Take this weekend for example. At the same time as there were really difficult and strong criticisms being made about me and my writing about issues of gender and transphobia, I was at the board meeting for Sistersong. While things were being written about me that I couldn’t fully respond to or engage in because of my commitment to this organization, I was doing the work of engaging with a WOC organization around issues of gender identity and trans inclusion. I pushed forward the conversation about gender variance and inclusion—a conversation that feminist and women’s organizations are being forced to take on, rightfully so. I feel a responsibility to push these conversations with whatever influence I have in those spaces, because I know it is vital and important to the work of feminism, and important to me as a member of the gender variant community.

How do I hold that work along with what is said about me on the internet?
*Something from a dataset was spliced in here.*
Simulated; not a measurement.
{"series": "Fluorite oxides with 4 W on cation sites and 2 cation vacancies, in a cell of 32 formula units, stress-free", "what_changes": "the host", "about": "These values are gathered from the members' own records, and the series may have further members that aren't given here. A pair of members is compared in the methods that have both. The methods disagree on it if two put it in opposite orders, each by more than any stated margin, and it's otherwise too close to tell if one is within that margin. Signs are counted likewise. A percentage is null where the mean size is within the margin. Agreement between methods doesn't show that they're right.", "quantities": [{"quantity": "the monoclinic (P2₁/c) phase's energy over the polar phase's, in meV per formula unit", "methods_and_checks": ["DFT, from structures that the learned potential PET-MAD proposed. Each semilocal functional has its own relaxations, and any other method is a single point on those of r²SCAN+rVV10. The nearest checks against measurements follow, for r²SCAN+rVV10. The tetragonal phase's energy over the monoclinic's at 0 K, against the heats of that change in hot HfO2 and ZrO2: 28% too high on 2 values (mark 30%); the change is 98% off. This missed our marks. Whether the dopants with which one lab found a high remanent polarisation (Y, La, Sr, Ba, Nd, Sm and Er) favour polar over monoclinic HfO2, at 6.25%, more than those with a low one (Al, Ga, In, Mg, Co and Ni): 42 of 42 pairs go the right way. This met our marks. The order within either group wasn't tested. Which way HfO2's phases move with more Y, Sr, Ba, Mg or Ce, against experiment: 5 of 6 go the right way. This met our marks. The wrong one is Mg's."], "members": [{"member": "Hf0.5Zr0.5O2", "note": "Its own record lists a doubt.", "r²SCAN+rVV10": -55.1, "r²SCAN": -56.8, "PBEsol": -71.0, "LDA": -77.3, "HSE06": -61.2}, {"member": "HfO2", "r²SCAN+rVV10": -47.7, "r²SCAN": -59.2, "PBEsol": -66.4, "LDA": -62.4, "HSE06": -67.0}], "agreement": {"margin": 2.0, "all methods": {"on_each_member's_sign": {"agree": 2, "disagree": 0}, "on_each_pair's_order": {"agree": 0, "disagree": 1}}, "r²SCAN against r²SCAN+rVV10": {"on_each_member's_sign": {"agree": 2, "disagree": 0}, "on_each_pair's_order": {"agree": 0, "disagree": 1}, "mean_difference": -6.6, "mean_absolute_difference_as_percent_of_the_mean_size": 12.8, "mean_absolute_difference_in_changes_between_members_as_percent_of_their_mean_size": 132.4}, "PBEsol against r²SCAN+rVV10": {"on_each_member's_sign": {"agree": 2, "disagree": 0}, "on_each_pair's_order": {"agree": 1, "disagree": 0}, "mean_difference": -17.3, "mean_absolute_difference_as_percent_of_the_mean_size": 33.7, "mean_absolute_difference_in_changes_between_members_as_percent_of_their_mean_size": 37.8}, "LDA against r²SCAN+rVV10": {"on_each_member's_sign": {"agree": 2, "disagree": 0}, "on_each_pair's_order": {"agree": 1, "disagree": 0}, "mean_difference": -18.4, "mean_absolute_difference_as_percent_of_the_mean_size": 35.9, "mean_absolute_difference_in_changes_between_members_as_percent_of_their_mean_size": 101.4}, "HSE06 against r²SCAN+rVV10": {"on_each_member's_sign": {"agree": 2, "disagree": 0}, "on_each_pair's_order": {"agree": 0, "disagree": 1}, "mean_difference": -12.7, "mean_absolute_difference_as_percent_of_the_mean_size": 24.7, "mean_absolute_difference_in_changes_between_members_as_percent_of_their_mean_size": 178.4}}}, {"quantity": "the tetragonal (P4₂/nmc) phase's energy over the polar phase's, in meV per formula unit", "methods_and_checks": ["DFT, from structures that the learned potential PET-MAD proposed. Each semilocal functional has its own relaxations, and any other method is a single point on those of r²SCAN+rVV10. The nearest checks against measurements follow, for r²SCAN+rVV10. The tetragonal phase's energy over the monoclinic's at 0 K, against the heats of that change in hot HfO2 and ZrO2: 28% too high on 2 values (mark 30%); the change is 98% off. This missed our marks. Whether the dopants with which one lab found a high remanent polarisation (Y, La, Sr, Ba, Nd, Sm and Er) favour polar over monoclinic HfO2, at 6.25%, more than those with a low one (Al, Ga, In, Mg, Co and Ni): 42 of 42 pairs go the right way. This met our marks. The order within either group wasn't tested. Which way HfO2's phases move with more Y, Sr, Ba, Mg or Ce, against experiment: 5 of 6 go the right way. This met our marks. The wrong one is Mg's."], "members": [{"member": "Hf0.5Zr0.5O2", "note": "Its own record lists a doubt.", "r²SCAN+rVV10": -3.3, "r²SCAN": 9.5, "PBEsol": -4.6, "LDA": -25.7, "HSE06": 12.4}, {"member": "HfO2", "note": "Its own record lists a doubt.", "r²SCAN+rVV10": 18.1, "r²SCAN": 20.7, "HSE06": 13.3}], "agreement": {"margin": 2.0, "all methods": {"on_each_member's_sign": {"agree": 1, "disagree": 1}, "on_each_pair's_order": {"agree": 0, "disagree": 0, "too_close_to_tell": 1}}, "r²SCAN against r²SCAN+rVV10": {"on_each_member's_sign": {"agree": 1, "disagree": 1}, "on_each_pair's_order": {"agree": 1, "disagree": 0}, "mean_difference": 7.7, "mean_absolute_difference_as_percent_of_the_mean_size": 72.0, "mean_absolute_difference_in_changes_between_members_as_percent_of_their_mean_size": 47.7}, "HSE06 against r²SCAN+rVV10": {"on_each_member's_sign": {"agree": 1, "disagree": 1}, "on_each_pair's_order": {"agree": 0, "disagree": 0, "too_close_to_tell": 1}, "mean_difference": 5.45, "mean_absolute_difference_as_percent_of_the_mean_size": 95.8, "mean_absolute_difference_in_changes_between_members_as_percent_of_their_mean_size": 95.8}}}, {"quantity": "the polar phase's gap, in eV", "methods_and_checks": ["DFT, from structures that the learned potential PET-MAD proposed. Each semilocal functional has its own relaxations, and any other method is a single point on those of r²SCAN+rVV10. The gap counts a defect's level. The nearest checks against measurements follow. The HSE06 gap, against a film of Hf0.5Zr0.5O2: 6% too high on 1 value (mark 10%). This met our marks."], "members": [{"member": "Hf0.5Zr0.5O2", "note": "Its own record lists a doubt.", "r²SCAN+rVV10": 2.85, "r²SCAN": 2.91, "PBEsol": 2.51, "LDA": 2.4, "HSE06": 3.89}, {"member": "HfO2", "r²SCAN+rVV10": 3.19, "r²SCAN": 3.23, "PBEsol": 2.8, "LDA": 2.69, "HSE06": 4.26}], "agreement": {"margin": 0.03, "all methods": {"on_each_member's_sign": {"agree": 2, "disagree": 0}, "on_each_pair's_order": {"agree": 1, "disagree": 0}}, "r²SCAN against r²SCAN+rVV10": {"on_each_member's_sign": {"agree": 2, "disagree": 0}, "on_each_pair's_order": {"agree": 1, "disagree": 0}, "mean_difference": 0.05, "mean_absolute_difference_as_percent_of_the_mean_size": 1.7, "mean_absolute_difference_in_changes_between_members_as_percent_of_their_mean_size": 5.9}, "PBEsol against r²SCAN+rVV10": {"on_each_member's_sign": {"agree": 2, "disagree": 0}, "on_each_pair's_order": {"agree": 1, "disagree": 0}, "mean_difference": -0.365, "mean_absolute_difference_as_percent_of_the_mean_size": 12.1, "mean_absolute_difference_in_changes_between_members_as_percent_of_their_mean_size": 14.7}, "LDA against r²SCAN+rVV10": {"on_each_member's_sign": {"agree": 2, "disagree": 0}, "on_each_pair's_order": {"agree": 1, "disagree": 0}, "mean_difference": -0.475, "mean_absolute_difference_as_percent_of_the_mean_size": 15.7, "mean_absolute_difference_in_changes_between_members_as_percent_of_their_mean_size": 14.7}, "HSE06 against r²SCAN+rVV10": {"on_each_member's_sign": {"agree": 2, "disagree": 0}, "on_each_pair's_order": {"agree": 1, "disagree": 0}, "mean_difference": 1.05, "mean_absolute_difference_as_percent_of_the_mean_size": 34.9, "mean_absolute_difference_in_changes_between_members_as_percent_of_their_mean_size": 8.8}}}, {"quantity": "the barrier to uniform reversal by the tetragonal structure, in meV per formula unit", "methods_and_checks": ["DFT, from structures that the learned potential PET-MAD proposed. Each semilocal functional has its own relaxations, and any other method is a single point on those of r²SCAN+rVV10. Barriers have no measured values. The nearest checks against measurements follow, for r²SCAN+rVV10. The steepest slope of a uniform reversal's energy against its polarisation, on the route where it's least, against the coercive fields along c of (111) HfO2 films with Ce, Y or Zr: 7.7 times as large on 5 values (mark 50%). This missed our marks. Films switch by nuclei and moving walls."], "members": [{"member": "Hf0.5Zr0.5O2", "note": "Its own record lists a doubt.", "r²SCAN+rVV10": 68.1, "r²SCAN": 92.6, "PBEsol": 62.1, "LDA": 43.7, "HSE06": 85.0}, {"member": "HfO2", "r²SCAN+rVV10": 99.7, "r²SCAN": 94.2, "PBEsol": 90.9, "LDA": 89.6, "HSE06": 93.9}], "agreement": {"margin": 2.0, "all methods": {"on_each_member's_sign": {"agree": 2, "disagree": 0}, "on_each_pair's_order": {"agree": 0, "disagree": 0, "too_close_to_tell": 1}}, "r²SCAN against r²SCAN+rVV10": {"on_each_member's_sign": {"agree": 2, "disagree": 0}, "on_each_pair's_order": {"agree": 0, "disagree": 0, "too_close_to_tell": 1}, "mean_difference": 9.5, "mean_absolute_difference_as_percent_of_the_mean_size": 17.9, "mean_absolute_difference_in_changes_between_members_as_percent_of_their_mean_size": 94.9}, "PBEsol against r²SCAN+rVV10": {"on_each_member's_sign": {"agree": 2, "disagree": 0}, "on_each_pair's_order": {"agree": 1, "disagree": 0}, "mean_difference": -7.4, "mean_absolute_difference_as_percent_of_the_mean_size": 8.8, "mean_absolute_difference_in_changes_between_members_as_percent_of_their_mean_size": 8.9}, "LDA against r²SCAN+rVV10": {"on_each_member's_sign": {"agree": 2, "disagree": 0}, "on_each_pair's_order": {"agree": 1, "disagree": 0}, "mean_difference": -17.2, "mean_absolute_difference_as_percent_of_the_mean_size": 20.6, "mean_absolute_difference_in_changes_between_members_as_percent_of_their_mean_size": 45.3}, "HSE06 against r²SCAN+rVV10": {"on_each_member's_sign": {"agree": 2, "disagree": 0}, "on_each_pair's_order": {"agree": 1, "disagree": 0}, "mean_difference": 5.55, "mean_absolute_difference_as_percent_of_the_mean_size": 13.5, "mean_absolute_difference_in_changes_between_members_as_percent_of_their_mean_size": 71.8}}}, {"quantity": "the barrier on the lowest free path found, in meV per formula unit", "methods_and_checks": ["DFT, from structures that the learned potential PET-MAD proposed. Each semilocal functional has its own relaxations, and any other method is a single point on those of r²SCAN+rVV10. On a free path the rows of atoms needn't reverse in step, so its barrier depends on the cell's size. Barriers have no measured values. The nearest checks against measurements follow, for r²SCAN+rVV10. The steepest slope of a uniform reversal's energy against its polarisation, on the route where it's least, against the coercive fields along c of (111) HfO2 films with Ce, Y or Zr: 7.7 times as large on 5 values (mark 50%). This missed our marks. Films switch by nuclei and moving walls."], "members": [{"member": "Hf0.5Zr0.5O2", "note": "Its own record lists a doubt.", "r²SCAN+rVV10": 45.7, "PBEsol": 40.5, "LDA": 24.9, "HSE06": 57.6}, {"member": "HfO2", "note": "Its own record lists a doubt. Not every route had a reversed state to search towards.", "r²SCAN+rVV10": 22.2, "r²SCAN": 8.1, "PBEsol": 22.1}], "agreement": {"margin": 2.0, "all methods": {"on_each_member's_sign": {"agree": 2, "disagree": 0}, "on_each_pair's_order": {"agree": 1, "disagree": 0}}, "PBEsol against r²SCAN+rVV10": {"on_each_member's_sign": {"agree": 2, "disagree": 0}, "on_each_pair's_order": {"agree": 1, "disagree": 0}, "mean_difference": -2.65, "mean_absolute_difference_as_percent_of_the_mean_size": 7.8, "mean_absolute_difference_in_changes_between_members_as_percent_of_their_mean_size": 21.7}}}, {"quantity": "the polarisation that reverses by the tetragonal structure, in μC/cm²", "methods_and_checks": ["DFT, from structures that the learned potential PET-MAD proposed. Each semilocal functional has its own relaxations, and any other method is a single point on those of r²SCAN+rVV10. The nearest checks against measurements follow, for r²SCAN+rVV10. The polarisation by the tetragonal route, against spontaneous ones inferred from Y-doped HfO2 films: 12% off on 3 values (mark 20%). This met our marks. That polarisation, against √3 times the remanent one of (111) HfO2 films with Ce, Y or Zr: 2.1 times as large on 5 values (mark 20%); the changes are 46% off; 2 of 2 go the right way. This missed our marks. A remanent value counts only the part of a film that is polar and switches."], "members": [{"member": "Hf0.5Zr0.5O2", "note": "Its own record lists a doubt.", "r²SCAN+rVV10": 37.7, "r²SCAN": 33.9, "PBEsol": 38.4, "LDA": 43.2}, {"member": "HfO2", "r²SCAN+rVV10": 52.1, "r²SCAN": 47.4, "PBEsol": 51.8, "LDA": 56.2}], "agreement": {"margin": 0.3, "all methods": {"on_each_member's_sign": {"agree": 2, "disagree": 0}, "on_each_pair's_order": {"agree": 1, "disagree": 0}}, "r²SCAN against r²SCAN+rVV10": {"on_each_member's_sign": {"agree": 2, "disagree": 0}, "on_each_pair's_order": {"agree": 1, "disagree": 0}, "mean_difference": -4.25, "mean_absolute_difference_as_percent_of_the_mean_size": 9.5, "mean_absolute_difference_in_changes_between_members_as_percent_of_their_mean_size": 6.2}, "PBEsol against r²SCAN+rVV10": {"on_each_member's_sign": {"agree": 2, "disagree": 0}, "on_each_pair's_order": {"agree": 1, "disagree": 0}, "mean_difference": 0.2, "mean_absolute_difference_as_percent_of_the_mean_size": 1.1, "mean_absolute_difference_in_changes_between_members_as_percent_of_their_mean_size": 6.9}, "LDA against r²SCAN+rVV10": {"on_each_member's_sign": {"agree": 2, "disagree": 0}, "on_each_pair's_order": {"agree": 1, "disagree": 0}, "mean_difference": 4.8, "mean_absolute_difference_as_percent_of_the_mean_size": 10.7, "mean_absolute_difference_in_changes_between_members_as_percent_of_their_mean_size": 9.7}}}]}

Being in the public eye means there will be criticism. I’m accepting that. At the same time I’m remembering why I write, what ideas and beliefs motivate me and what my agenda is. I do have an agenda, and I won’t pretend that I don’t. That doesn’t mean I’m not open to discussion, or pushback, or dialogue. But I also won’t let myself live on the defensive, or only in response to others. If my agenda doesn’t speak to you, if my philosophy doesn’t jive with yours, you can engage with me and you can also choose to leave.

I won’t be bullied into responding on someone else’s terms. I do the best I can to be faithful to the online communities I’m a part of. I’m limited by my offline commitments to my activism, to my work, to my life and my self-care. The truth is that for some people, nothing I do will ever be enough. I have to sit with that and know it’s true and there’s nothing I can do to change that fact.

I’m sure I’m going to screw up along the way, as we all do. Call me out, say how you feel about something I did or said. But personal attacks and vendettas aren’t going to be where I engage.

I remain committed to why I began this work in the first place. Because I have something to say. I know that what I say may not fall favorably on the ears of every person. That’s fine.

But sometimes, in these tough moments when I feel like shutting down to protect myself from the drama, from the internet and it’s anonymity (which protects everyone but those of us who have put ourselves out there) I have to remind myself why I came to this part of my activism in the first place.